RECYCLING + RECYCLED CONTENT = SUSTAINABILITYTM
Recycling recovered paper into products like 100% recycled paperboard and containerboard creates significant environmental and economic benefits for our nation.
Environmental Benefits of Paper Recycling Rigorous scientific research has demonstrated that manufacturing paper with recycled content is good for the environment.

  • Producing recycled paper requires less energy than producing paper from trees.
  • By recycling paper, we prevent it from being landfilled where it degrades, producing methane, a greenhouse gas.

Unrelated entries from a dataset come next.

{"compound": "BPH4", "space_group": "Pmn21", "system": "at 300 K", "method": "ML-r2SCAN meta-GGA", "isotopically pure lattice thermal conductivity [W/(m·K)]": 4.9}
{"compound": "monoclinic ordered AgAlTe₀.₅Se₁.₅", "space_group": "C2, monoclinic", "method": "ML-r2SCAN meta-GGA", "average LTC at 300 K excluding isotope scattering, from r2SCAN Boltzmann transport calculations [W/(m·K)]": 0.74}
{"compound": "rhombohedral Ga1 O3 Sc1", "space_group": "R3̄c, rhombohedral", "system": "at 300 K", "method": "ML-r2SCAN meta-GGA", "isotopically pure lattice thermal conductivity [W/(m·K)]": 9.1}
{"compound": "orthorhombic Ca1 O6 Pb1 Zr2", "space_group": "Pmc2₁, orthorhombic", "method": "ML-r2SCAN meta-GGA", "average LTC at 300 K excluding isotope scattering, from r2SCAN Boltzmann transport calculations [W/(m·K)]": 1.60}
{"compound": "trigonal Cu1 Nd1 O6 Te1", "space_group": "P3̄1c, trigonal", "system": "at 300 K", "method": "ML-r2SCAN meta-GGA", "isotopically pure lattice thermal conductivity [W/(m·K)]": 8.2}
{"compound": "ZrBePbSe2O9", "space_group": "P-1", "system": "at 300 K", "method": "ML-r2SCAN meta-GGA", "isotopically pure lattice thermal conductivity [W/(m·K)]": 1.14}
{"compound": "Sr3TiNbCoO9", "space_group": "P1", "system": "at 300 K", "method": "ML-r2SCAN+U", "isotopically pure lattice thermal conductivity [W/(m·K)]": 3.7}
{"compound": "Cs3PWS7", "space_group": "P213", "system": "at 300 K", "method": "ML-r2SCAN+rVV10", "isotopically pure lattice thermal conductivity [W/(m·K)]": 0.35}
{"compound": "In5Sb3S3", "space_group": "Cm", "system": "temperature: 300", "method": "ML-r2SCAN meta-GGA", "average LTC at 300 K excluding isotope scattering, from r2SCAN Boltzmann transport calculations [W/(m·K)]": 3.23}
{"compound": "monoclinic Ag2 Ba1 Si1 Te4", "space_group": "P2₁/c, monoclinic", "system": "temperature: 300", "method": "ML-r2SCAN meta-GGA", "average LTC at 300 K excluding isotope scattering, from r2SCAN Boltzmann transport calculations [W/(m·K)]": 0.314}
{"compound": "orthorhombic Ag3 Ho2 Rb1 Te5", "space_group": "Cmcm, orthorhombic", "system": "at 300 K", "method": "ML-r2SCAN+rVV10", "isotopically pure lattice thermal conductivity [W/(m·K)]": 0.65}
{"compound": "tetragonal ordered Cd₀.₈Zn₀.₂Te", "space_group": "I4̄, tetragonal", "system": "temperature: 300", "method": "ML-r2SCAN meta-GGA", "average LTC at 300 K excluding isotope scattering, from r2SCAN Boltzmann transport calculations [W/(m·K)]": 4.6}
{"compound": "Cd4ZnSe5", "space_group": "I-4m2", "system": "temperature: 300", "method": "ML-r2SCAN+D4", "average LTC at 300 K excluding isotope scattering, from r2SCAN Boltzmann transport calculations [W/(m·K)]": 4.7}
{"compound": "tetragonal Bi1 S1 Te1", "space_group": "P4̄, tetragonal", "system": "at 300 K", "method": "ML-r2SCAN+rVV10", "isotopically pure lattice thermal conductivity [W/(m·K)]": 0.90}
{"compound": "FeGa2MoO6", "space_group": "C2/c", "system": "at 300 K", "method": "ML-r2SCAN+U", "isotopically pure lattice thermal conductivity [W/(m·K)]": 15.4}
{"compound": "tetragonal GaSbO₄ (gallium antimonate)", "space_group": "I4₁md, tetragonal", "method": "ML-r2SCAN meta-GGA", "average LTC at 300 K excluding isotope scattering, from r2SCAN Boltzmann transport calculations [W/(m·K)]": 24.5}
{"compound": "Gd2SnSb2PbO12", "space_group": "P-1", "system": "at 300 K", "method": "ML-r2SCAN meta-GGA", "isotopically pure lattice thermal conductivity [W/(m·K)]": 4.4}
{"compound": "monoclinic Al₂Te₃ (aluminum telluride)", "space_group": "Cc, monoclinic", "method": "ML-r2SCAN+rVV10", "average LTC at 300 K excluding isotope scattering, from r2SCAN Boltzmann transport calculations [W/(m·K)]": 3.9}
{"compound": "orthorhombic S1 Se2 Sn3", "space_group": "Pnma, orthorhombic", "system": "at 300 K", "method": "ML-r2SCAN+rVV10", "isotopically pure lattice thermal conductivity [W/(m·K)]": 1.54}
{"compound": "orthorhombic B1 Ba1 O4 Sc1", "space_group": "Pnma, orthorhombic", "system": "at 300 K", "method": "ML-r2SCAN meta-GGA", "isotopically pure lattice thermal conductivity [W/(m·K)]": 2.45}
{"compound": "tetragonal HfO(NO₃)₂ (hafnyl nitrate)", "space_group": "I4̄, tetragonal", "method": "ML-r2SCAN meta-GGA", "average LTC at 300 K excluding isotope scattering, from r2SCAN Boltzmann transport calculations [W/(m·K)]": 1.07}
{"compound": "In2AlN3", "space_group": "Aea2", "system": "at 300 K", "method": "ML-r2SCAN meta-GGA", "isotopically pure lattice thermal conductivity [W/(m·K)]": 54}
{"compound": "monoclinic Ca2 O3 Se6 Sn2 Zr1", "space_group": "P2₁/c, monoclinic", "method": "ML-r2SCAN meta-GGA", "average LTC at 300 K excluding isotope scattering, from r2SCAN Boltzmann transport calculations [W/(m·K)]": 1.15}
{"compound": "cubic Al4 Fe1 O8 Zn1", "space_group": "F4̄3m, cubic", "system": "at 300 K", "method": "ML-r2SCAN+U", "isotopically pure lattice thermal conductivity [W/(m·K)]": 20.8}
{"compound": "monoclinic Na3 O8 Ru1 Tc2", "space_group": "C2, monoclinic", "system": "at 300 K", "method": "ML-r2SCAN meta-GGA", "isotopically pure lattice thermal conductivity [W/(m·K)]": 5.5}
{"compound": "monoclinic Mg2 O3 Sr1", "space_group": "P2₁/m, monoclinic", "system": "temperature: 300", "method": "ML-r2SCAN meta-GGA", "average LTC at 300 K excluding isotope scattering, from r2SCAN Boltzmann transport calculations [W/(m·K)]": 6.7}
{"compound": "In4SbTe12As3", "space_group": "P-1", "method": "ML-r2SCAN+rVV10", "average LTC at 300 K excluding isotope scattering, from r2SCAN Boltzmann transport calculations [W/(m·K)]": 0.77}
{"compound": "triclinic C₂₀H₆F₁₀N₂", "space_group": "P1̄, triclinic", "system": "at 300 K", "method": "ML-r2SCAN+rVV10", "isotopically pure lattice thermal conductivity [W/(m·K)]": 2.08}
{"compound": "orthorhombic Ca₃(BO₃)₂ (calcium orthoborate)", "space_group": "Pnnm, orthorhombic", "system": "at 300 K", "method": "ML-r2SCAN meta-GGA", "isotopically pure lattice thermal conductivity [W/(m·K)]": 5.6}
{"compound": "monoclinic Er₂Ti₂O₇ (erbium titanate)", "space_group": "P2₁, monoclinic", "system": "at 300 K", "method": "ML-r2SCAN meta-GGA", "isotopically pure lattice thermal conductivity [W/(m·K)]": 3.08}
{"compound": "BaSr2Hf3N6", "space_group": "Cm", "method": "ML-r2SCAN meta-GGA", "average LTC at 300 K excluding isotope scattering, from r2SCAN Boltzmann transport calculations [W/(m·K)]": 4.1}
{"compound": "tetragonal ordered Mg₀.₅Zn₀.₅Te", "space_group": "I4̄2d, tetragonal", "system": "at 300 K", "method": "ML-r2SCAN+rVV10", "isotopically pure lattice thermal conductivity [W/(m·K)]": 11.7}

Properties predicted by machine learning for real and hypothetical materials (not calculations):

ML-r²SCAN with hybrid band edges predicts that amorphous Ga2O3 on GaSb (remark: a learned potential made the glass; this method failed a lab check) has a conduction-band edge of Ga<sub>2</sub>O<sub>3</sub> above that of GaSb of 0.01 eV.
ML-DFT-r2SCAN gives La<sub>2</sub>CuMg<sub>3</sub>Ir<sub>2</sub>Pt in Amm2 an estimated bandgap of 0.00 eV.
ML-DFT-r2SCAN predicts that the ordered Sc<sub>2</sub>Ta<sub>0.75</sub>Nb<sub>2.25</sub>Ge<sub>3</sub> (001) surface in I4/mmm has a WF of 2.98 eV.
ML-r²SCAN+rVV10 predicts that the Ca<sub>3</sub>GaO (100) surface in Pm-3m has a WF of 2.66 eV.
ML-r²SCAN and r²SCAN+rVV10 predicts that CsAuI<sub>2</sub> in C2/m has an electronic part of the relative permittivity (ε<sub>el</sub>) of 3.46.
ML-DFT-r2SCAN predicts that a-Ge<sub>0.5</sub>Nb<sub>0.5</sub>O<sub>2.25</sub> (remark: a learned potential made the glass) has an ε<sub>s</sub> of 11.4.
ML-r²SCAN+rVV10 gives Mo-terminated Mo<sub>2</sub>B(001) covered by Pt<sub>3</sub>Sn(111) (remark: this method failed a lab check) a work of separation W<sub>sep</sub> of 4.60 J/m2.
ML-r²SCAN+rVV10 with HSE06 band edges predicts that substitutional Ag on the Cd site in CdGaSbSe in R3m (growth conditions giving the lowest defect formation energy) (remark: further charges may be stable) has a ΔH<sub>f</sub> (E<sub>F</sub> = E<sub>VBM</sub> + E<sub>g</sub>/2) of 0.38 eV.
ML-r²SCAN, quasi-harmonic to first order predicts that Sc<sub>4</sub>B<sub>3</sub>Pd<sub>4</sub>Pt<sub>9</sub> in P-6m2 has a mean linear thermal expansion coefficient at 300 K from r2SCAN of 9.8 ×10⁻⁶ K⁻¹.
ML-DFT-HSE06 predicts that ordered Sr<sub>0.5</sub>Ca<sub>0.5</sub>H<sub>2</sub> in Pnma has an estimated bandgap of 3.78 eV.
ML-r²SCAN with HSE06 band edges predicts that Sc5Si3 on AlN(000-1) (remark: this method failed a lab check) has a φ<sub>Bn</sub> of 2.36 eV.
ML-r²SCAN+rVV10 gives monolayer PdS<sub>2</sub> supported on HfN(100) an energy per unit area to separate the interface into unrelaxed slabs of 3.61 J/m2.
ML-r²SCAN+rVV10 predicts that HfSiO<sub>4</sub>(100) covered by K(110) (remark: this method failed a lab check) has a work of separation W<sub>sep</sub> of 0.54 J/m2.
ML-r²SCAN on a learned potential's paths gives Co migration by the vacancy mechanism in Zr2CoN in P63/mmc (path: the easiest) a migration energy ΔE<sub>m</sub> of 1.30 eV.
ML-r²SCAN+rVV10 predicts that C<sub>14</sub>H<sub>13</sub>NO<sub>3</sub>S in P-1 has an effective mass of electrons of 7.4 m0.
ML-HSE06+SOC gives GaPSb (Sb content 81.25%)/InAsP (P content 43.75%) on In<sub>0.625</sub>Al<sub>0.375</sub>As(001) (remark: this method failed a lab check) a valence-band edge of GaP<sub>0.1875</sub>Sb<sub>0.8125</sub> above that of InAs<sub>0.5625</sub>P<sub>0.4375</sub> of 0.67 eV.
ML-DFT-HSE06 predicts that the Mg<sub>2</sub>V<sub>2</sub>O<sub>7</sub> (1-10) surface in P-1 (from the bulk band edges) has an E<sub>vac</sub> − E<sub>VBM</sub> of 8.98 eV.
ML-r²SCAN+rVV10 predicts that the (11-20) surface of CuPdO3 in R3c has an E<sub>vac</sub> − E<sub>VBM</sub> of 6.61 eV.
ML-HSE06+SOC gives InAlAs (In content 50%)/GaAsSb (Sb content 25%) on GaP<sub>0.75</sub>Sb<sub>0.25</sub>(001) (remark: this method failed a lab check) a valence-band edge of In<sub>0.5</sub>Al<sub>0.5</sub>As above that of GaAs<sub>0.75</sub>Sb<sub>0.25</sub> of -0.51 eV.
ML-r²SCAN+rVV10 gives 6H SiC(0001)B on Pbca HfO2(011) (remark: this method failed a lab check) a work of separation W<sub>sep</sub> of 2.80 J/m2.
ML-DFT-r2SCAN gives amorphous SiO2/HfO2 with an oxide layer of 50% P and 50% Ca, at 10.9×10¹⁴ cations/cm² (remark: a learned potential made the glass; this method failed a lab check; the HfO2 is largely crystalline) a gate threshold voltage shift of -0.572 V.
ML-r²SCAN+rVV10 with HSE06 band edges predicts that the cubic YPt<sub>3</sub>(100)/tetragonal Bi<sub>2</sub>O<sub>2</sub>Te(112) interface (remark: this method failed a lab check) has a φ<sub>Bn</sub> of -0.42 eV.
ML-DFT-HSE06 gives substitutional La on the Hg site in ordered Mg<sub>0.5</sub>Hg<sub>0.5</sub>Te in I-42d (remark: further charges may be stable) a donor level (+/0) above E<sub>v</sub> of 1.62 eV.
ML-r²SCAN+rVV10 predicts that amorphous Sb16Si10Se74 (remark: a learned potential made the glass) has a Young's modulus of 15.0 GPa.
ML-DFT-r2SCAN predicts that the CaF<sub>2</sub> (111) surface in Pbcn (from the bulk band edges) has an E<sub>vac</sub> − E<sub>VBM</sub> of 8.69 eV.
ML-GW (G0W0@HSE06) gives As2Se2S in Pbcm an estimated bandgap of 1.61 eV.
ML-DFT-r2SCAN predicts that the ThRh<sub>3</sub>P<sub>2</sub> (20-21) surface in P6/mmm has a WF of 3.95 eV.
an ML model of a dielectric-dependent hybrid+SOC gives β-Al<sub>0.5</sub>In<sub>0.25</sub>Ga<sub>1.25</sub>O<sub>3</sub>/β-Al<sub>1.25</sub>In<sub>0.25</sub>Ga<sub>0.5</sub>O<sub>3</sub> on β-Al<sub>0.25</sub>Ga<sub>1.75</sub>O<sub>3</sub>(010) (remark: this method failed a lab check) a conduction-band edge of β-Al<sub>1.25</sub>In<sub>0.25</sub>Ga<sub>0.5</sub>O<sub>3</sub> above that of β-Al<sub>0.5</sub>In<sub>0.25</sub>Ga<sub>1.25</sub>O<sub>3</sub> of 0.53 eV.
ML-HSEsol predicts that LiAg<sub>4</sub>Zn<sub>7</sub>Cu<sub>4</sub>Te<sub>16</sub> in I-4 has a ΔH<sub>f</sub> of -0.30 eV per atom.
ML-r²SCAN+rVV10 gives K<sub>2</sub>UNp<sub>2</sub>S<sub>6</sub> in C2/m an estimated bandgap of 0.46 eV.
ML-DFT-r2SCAN predicts that Pd<sub>2</sub>As<sub>3</sub>S in Pm has a shear modulus μ of 42.4 GPa.
ML-GW (G0W0@r²SCAN) predicts that Ba<sub>2</sub>PF in Pmmn has an estimated bandgap of 1.89 eV.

Task: estimate the ML-r²SCAN on a learned potential's paths result for O vacancy diffusion in cubic Ba<sub>3</sub>PON<sub>3</sub> (P2<sub>1</sub>3) (ion charge: -2, path: the easiest).
Answer: migration barrier 1.4 eV

Task: estimate the ML-r²SCAN on a learned potential's paths result for interstitial Mg (Mg<sub>i</sub>) diffusion in hexagonal magnesium oxide (MgO) (P6<sub>3</sub>mc) (ion charge: 2, path: the easiest).
Answer: migration barrier 1.0 eV

Q: What does ML-r²SCAN on a learned potential's paths give for Au vacancy diffusion in monoclinic Pd<sub>8</sub>Au<sub>2</sub>Al (C2/m) (path: the easiest)?
A: The migration barrier is 1.2 eV.

Task: estimate the ML-r²SCAN on a learned potential's paths result for Li vacancy diffusion in tetragonal Li<sub>4</sub>OBr<sub>2</sub> (I4/mmm) (ion charge: 2, path: the easiest).
Answer: migration barrier 0.2 eV

Task: estimate the ML-r²SCAN on a learned potential's paths result for interstitial Pd (Pd<sub>i</sub>) diffusion in monoclinic Ni<sub>2</sub>MoPd<sub>3</sub>O<sub>11</sub> (C2/m) (ion charge: 3, path: the easiest).
Answer: migration barrier 1.1 eV

Q: What does ML-r²SCAN on a learned potential's paths give for Fe vacancy diffusion in orthorhombic ThFeGe (Pnma) (path: the easiest)?
A: The migration barrier is 1.2 eV.

Task: estimate the ML-HSE06 on a learned potential's paths result for interstitial Te (Te<sub>i</sub>) diffusion in tetragonal CdCaTe<sub>2</sub> (P-4m2) (path: the easiest).
Answer: migration barrier 0.3 eV

Task: estimate the ML-HSE06 on a learned potential's paths result for interstitial Tl (Tl<sub>i</sub>) diffusion in orthorhombic TlCuHfS<sub>3</sub> (Pnma) (ion charge: 1, path: the easiest).
Answer: migration barrier 0.3 eV

Task: estimate the ML-r²SCAN on a learned potential's paths result for O vacancy diffusion in hexagonal AlNbO<sub>3</sub> (P6<sub>3</sub>/mmc) (path: the easiest).
Answer: migration barrier 1.9 eV

Task: estimate the ML-r²SCAN on a learned potential's paths result for interstitial F (F<sub>i</sub>) diffusion in tetragonal ordered KMg<sub>0.5</sub>Zn<sub>0.5</sub>HF<sub>2</sub> (I4/mmm) (ion charge: -1, path: the easiest).
Answer: migration barrier 0.2 eV

Task: estimate the ML-r²SCAN on a learned potential's paths result for interstitial Au (Au<sub>i</sub>) diffusion in orthorhombic ordered Zr<sub>1.5</sub>Ti<sub>0.5</sub>Zn<sub>3</sub>Au (Pnn2) (path: the easiest).
Answer: migration barrier 0.5 eV

Task: estimate the ML-HSE06 on a learned potential's paths result for interstitial Ba (Ba<sub>i</sub>) diffusion in cubic Ba<sub>2</sub>ZrSnO<sub>6</sub> (Fm-3m) (ion charge: 2, path: the easiest).
Answer: migration barrier 0.7 eV

Q: What does ML-r²SCAN on a learned potential's paths give for interstitial Y (Y<sub>i</sub>) diffusion in CsCl-type YAg (path: the easiest)?
A: The migration barrier is 0.4 eV.

Q: What does ML-r²SCAN on a learned potential's paths give for interstitial La (La<sub>i</sub>) diffusion in tetragonal La<sub>6</sub>AuIn<sub>2</sub> (P4<sub>2</sub>/mnm) (path: the easiest)?
A: The migration barrier is 0.3 eV.

Task: estimate the ML-r²SCAN on a learned potential's paths result for Te vacancy diffusion in monoclinic CaSn<sub>4</sub>Te<sub>5</sub> (C2/m) (ion charge: -2, path: the easiest).
Answer: migration barrier 1.0 eV

Q: What does ML-r²SCAN+rVV10 on a learned potential's paths give for Cu migration by the interstitial mechanism in La3CuGeSe7 (P63) (charge: 1, path: the easiest)?
A: The migration barrier is 0.3 eV.

Q: What does ML-r²SCAN on a learned potential's paths give for Sr vacancy diffusion in orthorhombic SrBi<sub>2</sub>O<sub>4</sub> (Pnma) (ion charge: 2, path: the easiest)?
A: The migration barrier is 1.3 eV.

Q: What does ML-r²SCAN+U on a learned potential's paths give for interstitial F (F<sub>i</sub>) diffusion in orthorhombic SrNiF<sub>4</sub> (Cmc2<sub>1</sub>) (ion charge: -1, path: the easiest)?
A: The migration barrier is 0.1 eV.

Task: estimate the ML-HSE06 on a learned potential's paths result for O vacancy diffusion in trigonal oxygen (O) (P3<sub>1</sub>21) (path: the easiest).
Answer: migration barrier 0.6 eV

Q: What does ML-r²SCAN+rVV10 on a learned potential's paths give for Ca vacancy diffusion in rhombohedral calcium (Ca) (R-3m) (path: the easiest)?
A: The migration barrier is 0.3 eV.

Q: What does ML-r²SCAN on a learned potential's paths give for Al migration by the interstitial mechanism in Ga3AlAs4 (Immm) (charge: 3, path: the easiest)?
A: The migration barrier is 0.8 eV.

Q: What does ML-r²SCAN on a learned potential's paths give for interstitial B (B<sub>i</sub>) diffusion in hexagonal ruthenium diboride (RuB<sub>2</sub>) (P6<sub>3</sub>/mmc) (path: the easiest)?
A: The migration barrier is 0.9 eV.

Q: What does ML-HSE06 on a learned potential's paths give for Mg vacancy diffusion in tetragonal MgSnAs<sub>2</sub> (I-42d) (ion charge: 2, path: the easiest)?
A: The migration barrier is 1.0 eV.

Q: What does ML-r²SCAN on a learned potential's paths give for interstitial Si (Si<sub>i</sub>) diffusion in cubic Sc<sub>6</sub>Mn<sub>3</sub>Al<sub>7</sub>Si<sub>16</sub>Ni<sub>28</sub> (Fm-3m) (path: the easiest)?
A: The migration barrier is 1.6 eV.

According to ML-r2SCAN with HSE06 band edges, Pb on Bi's site in Bi12SiO20 (space group I23) (remark: further charges may be stable) has a (0/−) level relative to the valence band maximum of 0.8 eV.

At the ML-hybrid DFT (HSE06) level, a substitutional Li impurity at the Zn site (Li_Zn) in defect chalcopyrite zinc aluminum telluride (remark: further charges may be stable) shows a (0/−) level relative to the valence band maximum of 0.1 eV.

According to ML-hybrid DFT (HSE06), an O vacancy defect (Vac_O) in Gd9 Mo3 Nb1 O34 Ra9 (space group #43) (remark: further charges may be stable) has a (0/−) level relative to the valence band maximum of 3.4 eV.

At the ML-r2SCAN+rVV10 with HSE06 band edges level, a substitutional As impurity at the Se site (As_Se) in Gd1 Na1 Se2 (space group #166) (remark: further charges may be stable) shows a (0/−) level relative to the valence band maximum of 0.9 eV.

According to ML-hybrid DFT (HSE06), a substitutional Bi impurity at the Ge site (Bi_Ge) in Ge1 N4 Si1 Zn2 (space group #82) (remark: further charges may be stable) has a (0/−) level relative to the valence band maximum of 3.0 eV.

According to ML-r2SCAN with HSE06 band edges, hydrogen-site manganese in C$_{11}$H$_{15}$ClN$_2$O$_2$ (space group P2$_1$/m) (remark: further charges may be stable) has a (0/−) level relative to the valence band maximum of 3.5 eV.

At the ML-r2SCAN with HSE06 band edges level, a substitutional C impurity at the As site (C_As) in As1 Be1 P1 Si1 (space group #24) (remark: further charges may be stable) shows a (0/−) level relative to the valence band maximum of 0.1 eV.

At the ML-r2SCAN with HSE06 band edges level, a substitutional Mg impurity at the Al site (Mg_Al) in silver aluminate (space group #166) (remark: further charges may be stable) shows a (0/−) level relative to the valence band maximum of 0.2 eV.

According to ML-r2SCAN with HSE06 band edges, a substitutional Mg impurity at the Al site (Mg_Al) in Al1 O4 Rb1 Si1 (space group #33) (remark: further charges may be stable) has a (0/−) level relative to the valence band maximum of 2.2 eV.

According to ML-r2SCAN with HSE06 band edges, a substitutional Mg impurity at the Al site (Mg_Al) in Al2 Ni1 O8 Si2 (space group #2) (remark: further charges may be stable) has a (0/−) level relative to the valence band maximum of 1.6 eV.

According to ML-hybrid DFT (HSE06), Fe on Zr's site in ZnZrN2 (space group P3m1) (remark: further charges may be stable) has a (0/−) level relative to the valence band maximum of 0.3 eV.

According to ML-hybrid DFT (HSE06), Al on Sn's site in Ag2SnGeS4 (space group Pmn21) (remark: further charges may be stable) has a (0/−) level relative to the valence band maximum of 1.3 eV.

At the ML-hybrid DFT (HSE06) level, Ga vacancy in Ga2AlN3 (space group Imm2) (remark: further charges may be stable) shows a (0/−) level relative to the valence band maximum of 1.7 eV.

According to ML-r2SCAN+rVV10 with HSE06 band edges, S on the Ga site (S_Ga) in strontium thiogallate (space group #70) (remark: further charges may be stable) has a (0/−) level relative to the valence band maximum of 1.8 eV.

At the ML-r2SCAN+rVV10 with HSE06 band edges level, interstitial O (O_i) in Ga2 O11 Zr4 (space group #2) (remark: further charges may be stable) shows a (0/−) level relative to the valence band maximum of 2.1 eV.

At the ML-r2SCAN+rVV10 with HSE06 band edges level, interstitial P (P_i) in Cd1 Ho1 Li1 P2 (space group #164) (remark: further charges may be stable; 4f levels left out) shows a (0/−) level relative to the valence band maximum of 0.6 eV.

At the ML-hybrid DFT (HSE06) level, a substitutional Li impurity at the Zn site (Li_Zn) in S4 Se1 Zn5 (space group #119) (remark: further charges may be stable) shows a (0/−) level relative to the valence band maximum of 0.2 eV.

At the ML-hybrid DFT (HSE06) level, a substitutional Ge impurity at the B site (Ge_B) in silver orthoborate (space group #167) (remark: further charges may be stable) shows a (0/−) level relative to the valence band maximum of 1.6 eV.

According to ML-hybrid DFT (HSE06), Al on P's site in P (space group Cmce) (remark: further charges may be stable) has a (0/−) level relative to the valence band maximum of 0.2 eV.

According to ML-hybrid DFT (HSE06), a Ge vacancy defect (Vac_Ge) in Ge1 N2 (space group #55) (remark: further charges may be stable) has a (0/−) level relative to the valence band maximum of 1.2 eV.

At the ML-r2SCAN with HSE06 band edges level, Li on Ba's site in Ba3WN4 (space group Pmn21) (remark: further charges may be stable) shows a (0/−) level relative to the valence band maximum of 0.4 eV.

According to ML-hybrid DFT (HSE06), Zn on Al's site in CdAlSbTe (space group R3m) (remark: further charges may be stable) has a (0/−) level relative to the valence band maximum of 0.0 eV.

According to ML-r2SCAN with HSE06 band edges, a Cu vacancy defect (Vac_Cu) in Cu2 Ge1 Hg1 Te4 (space group #31) (remark: further charges may be stable) has a (0/−) level relative to the valence band maximum of 0.0 eV.

According to ML-DD-RSH-CAM, a substitutional Al impurity at the In site (Al_In) in Ca1 F5 In1 (space group #15) (remark: further charges may be stable) has a (0/−) level relative to the valence band maximum of 9.2 eV.

At the ML-DD-RSH-CAM level, a substitutional S impurity at the F site (S_F) in Bi3 Ca5 F1 (space group #140) (remark: further charges may be stable) shows a (0/−) level relative to the valence band maximum of 0.0 eV.

At the ML-hybrid DFT (HSE06) level, a substitutional Mg impurity at the Al site (Mg_Al) in Al1 Ga3 P4 (space group #121) (remark: further charges may be stable) shows a (0/−) level relative to the valence band maximum of 0.0 eV.

At the ML-r2SCAN+rVV10 with HSE06 band edges level, Se on Sc's site in Mg2Sc2Se5 (space group P-3m1) (remark: further charges may be stable) shows a (0/−) level relative to the valence band maximum of 0.9 eV.

At the ML-DD-RSH-CAM level, Ni on Zn's site in ZnBe2Se3 (space group Cc) (remark: further charges may be stable) shows a (0/−) level relative to the valence band maximum of 2.5 eV.

According to ML-r2SCAN+rVV10 with HSE06 band edges, a substitutional Mg impurity at the In site (Mg_In) in indium arsenide (space group #216) (remark: further charges may be stable) has a (0/−) level relative to the valence band maximum of 0.0 eV.

According to ML-hybrid DFT (HSE06), O on P's site in GaAlAsP (space group R3m) (remark: further charges may be stable) has a (0/−) level relative to the valence band maximum of 1.2 eV.

At the ML-hybrid DFT (HSE06) level, a Cu vacancy defect (Vac_Cu) in Al1 Cu2 In1 Te4 (space group #121) (remark: further charges may be stable) shows a (0/−) level relative to the valence band maximum of 0.0 eV.

At the ML-r2SCAN+rVV10 with HSE06 band edges level, a substitutional As impurity at the Te site (As_Te) in Al1 Cu1 Te4 Zn2 (space group #121) (remark: further charges may be stable) shows a (0/−) level relative to the valence band maximum of 0.2 eV.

According to the U.S. EPA, landfills are the single largest U.S. source of methane emissions to the atmosphere and degrading paper 24 times as potent as carbon dioxide is a primary cause.
  • Manufacturing with recovered paperboard cuts down on air pollutants such as nitrogen oxides that contribute to smog and particulate emissions that cause respiratory problems.
  • Producing recycled paperboard and containerboard also requires less water and energy.
  • Members of the Paper Recycling Coalition use approximately 7.2 million tons of recovered paper annually.
 

“Collection is NOT Recycling!”

 

Economic Benefits of Paper Recycling The recycled paper industry is a major contributor to the U.S. economy.

  • During the 1990s alone, U.S. papermakers invested an estimated $10 billion in new recycling capacity.
  • Recycled paper, paperboard, and deinked market pulp mills employ nearly 140,000 people directly and influence another 615,000 jobs, for a total of nearly 755,000 jobs nationwide.
  • The annual payroll of recycled paper, paperboard, and deinked market pulp mills is $6.9 billion.
  • Through taxes and other receipts, recycled paper, paperboard, and deinked market pulp mills contribute $9.6 billion to federal, state, and local government revenues.
  • Members of the Paper Recycling Coalition have approximately 500 plants in almost 300 different cities, spread throughout 42 states.